Person-sensitive TAME marking in Galo
Historical origins and functional motivation
Scott DeLancey’s analysis of person-sensitive TAME marking in Lhasa Tibetan – “a.k.a. conjunct-disjunct marking” or “egophoricity” – has stimulated considerable discussion and debate, particularly as previously little-known languages of the Tibeto-Burman area, as well as outside it, have come to be described, and a wider range of functional factors have been taken into account. This chapter is intended as a contribution to this discussion, by presenting the first detailed analysis of person-sensitive TAME marking in a language of the Tani subgroup of Tibeto-Burman, namely Galo. Like Tournadre (2008), I find that person-sensitive TAME marking in Galo is not a grammaticalized index of person (“agreement”) nor of cross-clause subject continuity, but is instead a semantic index of an assertor’s knowledge state. Unlike in more westerly Tibeto-Burman languages, however, different construals of agency and/or volition do not seem to be factors in the Galo system.

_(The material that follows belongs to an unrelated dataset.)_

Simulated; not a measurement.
{"material": "amorphous Si₅₈N₄₂ at 2.717 g/cm³", "nominal_atomic_percent": {"N": 42.0, "Si": 58.0}, "how_its_cells_were_made": "Learned potentials (NEPs) cooled 6 melts of about 100 atoms (starting temperature 3400 to 3700 K) at 6 to 26 K/ps, at the stated density. Of several coolings of each, the amorphous one of lowest energy was annealed by the learned potential PET-MAD. The amorphous ones were 6 from NEP89. VASP, in r²SCAN+rVV10 without spin, then relaxed each glass's atoms at 0 K. Springs hindered gas molecules from forming while it was hot. The density is an input. So fast a quench leaves far more dangling bonds than a real film has, and the composition may really crystallise or unmix.", "cell": "Number 1 of 6. One cell's values scatter about the glass's.", "atoms_in_the_cell": {"N": 42, "Si": 58}, "structure": {"method": "A learned potential's quench, last relaxed in r²SCAN+rVV10 by our DFT code.", "cubic_cell_side_angstrom": 11.066, "positions_angstrom": {"N": [[0.91, 0.15, 4.95], [5.56, 8.54, 0.02], [6.78, 2.04, 10.39], [6.91, 6.96, 9.11], [3.32, 2.39, 1.54], [7.82, 4.32, 2.69], [5.38, 4.43, 10.33], [6.14, 2.01, 2.21], [7.52, 5.83, 6.51], [2.49, 4.09, 9.08], [5.29, 10.72, 9.66], [0.89, 9.92, 9.11], [9.68, 6.18, 1.36], [10.82, 1.37, 9.42], [8.37, 8.34, 0.18], [10.62, 4.02, 9.78], [1.39, 7.26, 9.09], [0.75, 1.37, 2.5], [9.98, 10.42, 1.44], [4.6, 5.91, 5.26], [8.24, 4.42, 11.04], [2.19, 6.24, 6.73], [7.88, 4.24, 8.68], [6.7, 6.26, 0.92], [4.03, 7.99, 8.84], [5.29, 4.66, 7.71], [9.77, 6.55, 9.61], [0.12, 8.33, 0.3], [10.89, 8.06, 2.96], [6.24, 3.79, 4.86], [7.2, 10.84, 0.78], [9.21, 1.87, 0.86], [4.41, 10.83, 1.24], [1.9, 0.44, 0.12], [3.79, 6.4, 0.39], [4.98, 4.54, 2.22], [3.31, 7.97, 4.83], [2.75, 8.91, 11.01], [1.74, 9.96, 2.32], [4.37, 2.17, 8.83], [0.85, 2.97, 0.37], [3.53, 0.71, 3.6]], "Si": [[5.65, 10.24, 0.21], [4.29, 3.92, 9.01], [6.77, 5.56, 8.05], [8.14, 5.36, 1.4], [0.04, 6.43, 2.42], [2.92, 6.26, 5.16], [11.03, 1.53, 5.53], [3.83, 10.68, 6.82], [7.08, 0.53, 5.16], [7.77, 4.32, 5.62], [5.02, 7.54, 4.85], [2.94, 1.31, 8.2], [5.79, 1.21, 9.14], [10.72, 2.1, 7.78], [8.68, 10.06, 0.23], [9.07, 1.53, 4.23], [6.85, 7.82, 3.61], [6.91, 7.51, 10.81], [4.03, 7.87, 10.59], [2.55, 8.94, 6.08], [6.25, 3.65, 3.06], [2.62, 7.54, 7.89], [10.7, 9.5, 7.9], [7.26, 7.5, 5.91], [9.78, 7.36, 0.08], [2.2, 5.69, 0.95], [11.04, 5.02, 4.33], [1.29, 8.62, 10.15], [8.64, 10.21, 8.78], [6.96, 3.72, 10.17], [2.77, 10.26, 0.95], [7.46, 0.88, 7.52], [5.03, 9.45, 8.4], [10.1, 8.23, 4.55], [5.19, 5.41, 0.74], [8.49, 2.98, 7.42], [0.62, 5.44, 6.71], [4.43, 0.99, 5.09], [0.17, 9.26, 1.81], [3.17, 2.97, 5.8], [10.42, 2.5, 10.7], [8.07, 9.44, 4.68], [10.86, 7.07, 8.31], [1.74, 1.82, 1.15], [7.09, 8.46, 8.06], [7.37, 1.5, 0.88], [9.08, 3.84, 3.87], [1.63, 3.41, 7.59], [0.44, 9.67, 5.7], [4.97, 4.42, 5.95], [1.27, 4.3, 10.37], [2.14, 4.25, 4.15], [1.24, 0.46, 9.6], [1.76, 0.26, 3.45], [9.23, 4.94, 9.74], [3.3, 4.02, 2.19], [4.48, 1.23, 2.17], [10.09, 0.96, 2.16]]}}, "density": {"method": "It's an input.", "g_per_cm3": 2.72}, "pressure": {"method": "The static pressure at that density, in r²SCAN+rVV10 by our DFT code.", "known_error": "It was within 1.5 GPa of VASP's in 19 films. It depends on the quench, and isn't a prediction of a deposited film's stress.", "gpa": -2.1}, "thermal_conductivity": {"method": "Calculated by the harmonic theory of Allen and Feldman, in r²SCAN+rVV10 without spin, by our plane-wave PAW DFT code. That relaxed the cell's atoms again at its volume, to 0.003 eV/Å, and found its force constants by perturbation theory, at 500 eV and the k-point (¼, ¼, ¼). They were interpolated to 4×4×4 wavevectors. The long-ranged forces of the Born charges are left out in this cell, where the filled and empty levels at that k-point, which may be a defect's, lie within 0.5 eV, and the levels there are smeared by 0.05 eV. A mode's diffusivity sums its couplings to the others by the heat flux, and we gave that sum's delta function a Gaussian's standard deviation of 1.5 meV, which is four spacings of the lower half of the modes. The modes have Bose–Einstein statistics, and the structure is frozen at every temperature. Anharmonicity, the long free paths of sound waves, any electrons' heat and a film's interfaces are left out.", "known_error": "It failed its check, and can read far too low. For 17 films of silicon nitride, silicon and carbon at room temperature, it gave a median 0.7 of the measured value, and 0.4 to 1.0 for eight in ten. It told them apart no better than one constant does. Hydrogenated silicon came out at a third of the measured value, and a bulk diamond-like carbon at under a tenth. Three carbon films read 0.8 to 1.5 at room temperature, and 0.4 to 0.9 at 100 K.", "cautions": ["Some of these results are doubtful; see the notes after them."], "at_300_k_w_per_m_k": 0.973, "along_x_y_and_z_at_300_k_w_per_m_k": [1.1, 0.986, 0.829], "by_temperature_w_per_m_k": {"100 K": 0.43, "150 K": 0.65, "200 K": 0.8, "250 K": 0.903, "300 K": 0.973, "400 K": 1.06, "500 K": 1.11, "600 K": 1.14}, "notes_on_the_results": {"cautions": ["In this cell, halving or doubling the Gaussian changes the value at 100 K by 14%."]}}, "run_times": ["r²SCAN+rVV10 relaxation, perturbation theory and Allen–Feldman sums in our DFT code (100 atoms): 494 s on 16 vCPUs (AMD EPYC)."]}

Thus, there are both similarities and differences underlying systems of person-sensitive TAME marking in different Tibeto-Burman languages; this suggests that further research - particularly, employing a diachronic perspective when possible - will be required before we can confidently characterize person-sensitive TAME marking from a pan-Tibeto-Burman (or broader) cross-linguistic perspective.